## WHAT YOU ARE ASKED TO DO
In the style transfer notebook below, what value does imsize take when no GPU is available?

## TEXT SHOWN
────────
Style Transfer using Pytorch (Part 3)

Libraries

In [83]:
import pandas as pd
import copy

# Torch & Tensorflow
import torch
import torch.nn as nn
import torch.nn.functional as F
import torchvision
import tensorflow as tf

# Visualization
from torchviz import make_dot
from PIL import Image
import matplotlib.pyplot as plt
%matplotlib inline

Configuration

In [5]:
device = torch.device("cuda" if torch.cuda.is_available() else "cpu")

Functions

The functions covered by the previous posts (Part 1, Part 2) are as follows.

Functions from Part 1

In [122]:
# desired size of the output image
imsize = (512, 512) if torch.cuda.is_available() else (128, 128)  # use small size if no gpu

loader = torchvision.transforms.Compose([
    torchvision.transforms.Resize(imsize),  # scale imported image
    torchvision.transforms.ToTensor()])  # transform it into a torch tensor

def image_loader(image_name):
    image = Image.open(image_name)

    # fake batch dimension required to fit network's input dimensions
    image = loader(image).unsqueeze(0)
    return image.to(device, torch.float)
In [93]:
unloader = torchvision.transforms.ToPILImage() 

def imshow_tensor(tensor, ax=None):
    image = tensor.cpu().clone()  # we clone the tensor to not do changes on it
    image = image.squeeze(0)      # remove the fake batch dimension

    image = unloader(image)
    if ax:
        ax.imshow(image)
    else:
        plt.imshow(image)

Functions from Part 2

In [91]:
class ContentLoss(nn.Module):

    def __init__(self, target,):
        super(ContentLoss, self).__init__()
        self.target = target.detach()

    def forward(self, input):
        self.loss = F.mse_loss(input, self.target)
────────
## DATA
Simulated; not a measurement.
{"series": "Core levels after adsorption of ZrBr4 on the metals, nitrides and oxides that meet in selective deposition", "what_changes": "the surface", "about": "These values are gathered from the members' own records, and the series may have further members that aren't given here. A pair of members is compared in the methods that have both. The methods disagree on it if two put it in opposite orders, each by more than any stated margin, and it's otherwise too close to tell if one is within that margin. Signs are counted likewise. A percentage is null where the mean size is within the margin. Agreement between methods doesn't show that they're right.", "quantities": [{"quantity": "Zr 3d5/2 binding energy from the clean face's vacuum level, in eV", "methods_and_checks": ["Plane-wave PAW DFT in VASP 6.6.1, as the difference of total energies with and without a core hole, corrected on a surface for the hole's periodic images. Each functional takes the same structure, which r²SCAN+rVV10 in our DFT code relaxed, mostly from a learned potential's proposal. Each element's binding energies are tied to one measured line, so the functionals' agreement on their size shows little, and it's their changes between members that test them. A member with unlike atoms of an element gives the sort that its note names. Outside metals each face has its own zero, its vacuum level, so a change of binding energy between faces includes that of their potentials, and spectra wouldn't show it as it stands. Members can differ in their site and coverage, and their own records have the known errors."], "members": [{"member": "hydroxylated α-Al₂O₃(0001), with 15.3 bridging OH per nm²", "note": "3d5/2 of Zr in ZrBr4, bonded to 4 Br, and to 3 O of the surface; its sort is unchecked against measurements", "r²SCAN": 186.34, "HSE06": 186.34, "PBEsol": 185.93}, {"member": "α-cristobalite SiO₂(101) with 4.9 single silanols per nm²", "note": "3d5/2 of Zr in ZrBr4, bonded to 4 Br, and to 2 O of the surface; its sort is unchecked against measurements", "r²SCAN": 188.29, "HSE06": 188.31, "PBEsol": 187.84}], "agreement": {"margin": 0.1, "all methods": {"on_each_member's_sign": {"agree": 2, "disagree": 0}, "on_each_pair's_order": {"agree": 1, "disagree": 0}}, "HSE06 against r²SCAN": {"on_each_member's_sign": {"agree": 2, "disagree": 0}, "on_each_pair's_order": {"agree": 1, "disagree": 0}, "mean_difference": 0.01, "mean_absolute_difference_as_percent_of_the_mean_size": 0.0, "mean_absolute_difference_in_changes_between_members_as_percent_of_their_mean_size": 1.0}, "PBEsol against r²SCAN": {"on_each_member's_sign": {"agree": 2, "disagree": 0}, "on_each_pair's_order": {"agree": 1, "disagree": 0}, "mean_difference": -0.43, "mean_absolute_difference_as_percent_of_the_mean_size": 0.2, "mean_absolute_difference_in_changes_between_members_as_percent_of_their_mean_size": 2.1}}}, {"quantity": "shift of the named atom's line from the free molecule's, in eV", "methods_and_checks": ["Plane-wave PAW DFT in VASP 6.6.1, as the difference of total energies with and without a core hole, corrected on a surface for the hole's periodic images. Each functional takes the same structure, which r²SCAN+rVV10 in our DFT code relaxed, mostly from a learned potential's proposal. Each element's binding energies are tied to one measured line, so the functionals' agreement on their size shows little, and it's their changes between members that test them. A member with unlike atoms of an element gives the sort that its note names. Outside metals each face has its own zero, its vacuum level, so a change of binding energy between faces includes that of their potentials, and spectra wouldn't show it as it stands. Members can differ in their site and coverage, and their own records have the known errors."], "members": [{"member": "hydroxylated α-Al₂O₃(0001), with 15.3 bridging OH per nm²", "note": "3d5/2 of Zr in ZrBr4, bonded to 4 Br, and to 3 O of the surface; counted from free ZrBr4's Zr bonded to 4 Br; its sort is unchecked against measurements", "r²SCAN": -2.46, "HSE06": -2.44, "PBEsol": -2.48}, {"member": "α-cristobalite SiO₂(101) with 4.9 single silanols per nm²", "note": "3d5/2 of Zr in ZrBr4, bonded to 4 Br, and to 2 O of the surface; counted from free ZrBr4's Zr bonded to 4 Br; its sort is unchecked against measurements", "r²SCAN": -0.51, "HSE06": -0.48, "PBEsol": -0.57}], "agreement": {"margin": 0.1, "all methods": {"on_each_member's_sign": {"agree": 2, "disagree": 0}, "on_each_pair's_order": {"agree": 1, "disagree": 0}}, "HSE06 against r²SCAN": {"on_each_member's_sign": {"agree": 2, "disagree": 0}, "on_each_pair's_order": {"agree": 1, "disagree": 0}, "mean_difference": 0.025, "mean_absolute_difference_as_percent_of_the_mean_size": 1.7, "mean_absolute_difference_in_changes_between_members_as_percent_of_their_mean_size": 0.5}, "PBEsol against r²SCAN": {"on_each_member's_sign": {"agree": 2, "disagree": 0}, "on_each_pair's_order": {"agree": 1, "disagree": 0}, "mean_difference": -0.04, "mean_absolute_difference_as_percent_of_the_mean_size": 2.7, "mean_absolute_difference_in_changes_between_members_as_percent_of_their_mean_size": 2.1}}}, {"quantity": "Br 3d5/2 binding energy from the clean face's vacuum level, in eV", "methods_and_checks": ["Plane-wave PAW DFT in VASP 6.6.1, as the difference of total energies with and without a core hole, corrected on a surface for the hole's periodic images. Each functional takes the same structure, which r²SCAN+rVV10 in our DFT code relaxed, mostly from a learned potential's proposal. Each element's binding energies are tied to one measured line, so the functionals' agreement on their size shows little, and it's their changes between members that test them. A member with unlike atoms of an element gives the sort that its note names. Outside metals each face has its own zero, its vacuum level, so a change of binding energy between faces includes that of their potentials, and spectra wouldn't show it as it stands. Members can differ in their site and coverage, and their own records have the known errors."], "members": [{"member": "hydroxylated α-Al₂O₃(0001), with 15.3 bridging OH per nm²", "note": "3d5/2 of Br in ZrBr4, bonded to Zr; its sort is unchecked against measurements", "r²SCAN": 72.37, "HSE06": 72.36, "PBEsol": 72.47}, {"member": "α-cristobalite SiO₂(101) with 4.9 single silanols per nm²", "note": "3d5/2 of Br in ZrBr4, bonded to Zr; its sort is unchecked against measurements", "r²SCAN": 74.63, "HSE06": 74.64, "PBEsol": 74.63}], "agreement": {"margin": 0.1, "all methods": {"on_each_member's_sign": {"agree": 2, "disagree": 0}, "on_each_pair's_order": {"agree": 1, "disagree": 0}}, "HSE06 against r²SCAN": {"on_each_member's_sign": {"agree": 2, "disagree": 0}, "on_each_pair's_order": {"agree": 1, "disagree": 0}, "mean_difference": 0.0, "mean_absolute_difference_as_percent_of_the_mean_size": 0.0, "mean_absolute_difference_in_changes_between_members_as_percent_of_their_mean_size": 0.9}, "PBEsol against r²SCAN": {"on_each_member's_sign": {"agree": 2, "disagree": 0}, "on_each_pair's_order": {"agree": 1, "disagree": 0}, "mean_difference": 0.05, "mean_absolute_difference_as_percent_of_the_mean_size": 0.1, "mean_absolute_difference_in_changes_between_members_as_percent_of_their_mean_size": 4.4}}}, {"quantity": "shift from the substrate's own line, of a surface atom that the species has changed, in eV", "methods_and_checks": ["Plane-wave PAW DFT in VASP 6.6.1, as the difference of total energies with and without a core hole, corrected on a surface for the hole's periodic images. Each functional takes the same structure, which r²SCAN+rVV10 in our DFT code relaxed, mostly from a learned potential's proposal. Each element's binding energies are tied to one measured line, so the functionals' agreement on their size shows little, and it's their changes between members that test them. A member with unlike atoms of an element gives the sort that its note names. Outside metals each face has its own zero, its vacuum level, so a change of binding energy between faces includes that of their potentials, and spectra wouldn't show it as it stands. Members can differ in their site and coverage, and their own records have the known errors."], "members": [{"member": "hydroxylated α-Al₂O₃(0001), with 15.3 bridging OH per nm²", "note": "1s of surface O bonded to H and 2 Al, and to Zr of the species; its sort is unchecked against measurements", "r²SCAN": 1.83, "HSE06": 1.87, "PBEsol": 1.7}, {"member": "α-cristobalite SiO₂(101) with 4.9 single silanols per nm²", "note": "1s of surface O bonded to H and Si, and to Zr of the species; its sort is unchecked against measurements", "r²SCAN": 1.86, "HSE06": 1.89, "PBEsol": 1.76}], "agreement": {"margin": 0.1, "all methods": {"on_each_member's_sign": {"agree": 2, "disagree": 0}, "on_each_pair's_order": {"agree": 0, "disagree": 0, "too_close_to_tell": 1}}, "HSE06 against r²SCAN": {"on_each_member's_sign": {"agree": 2, "disagree": 0}, "on_each_pair's_order": {"agree": 0, "disagree": 0, "too_close_to_tell": 1}, "mean_difference": 0.035, "mean_absolute_difference_as_percent_of_the_mean_size": 1.9, "mean_absolute_difference_in_changes_between_members_as_percent_of_their_mean_size": null}, "PBEsol against r²SCAN": {"on_each_member's_sign": {"agree": 2, "disagree": 0}, "on_each_pair's_order": {"agree": 0, "disagree": 0, "too_close_to_tell": 1}, "mean_difference": -0.115, "mean_absolute_difference_as_percent_of_the_mean_size": 6.2, "mean_absolute_difference_in_changes_between_members_as_percent_of_their_mean_size": null}}}]}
────────
## ANSWER FOR THIS EXERCISE
(128, 128)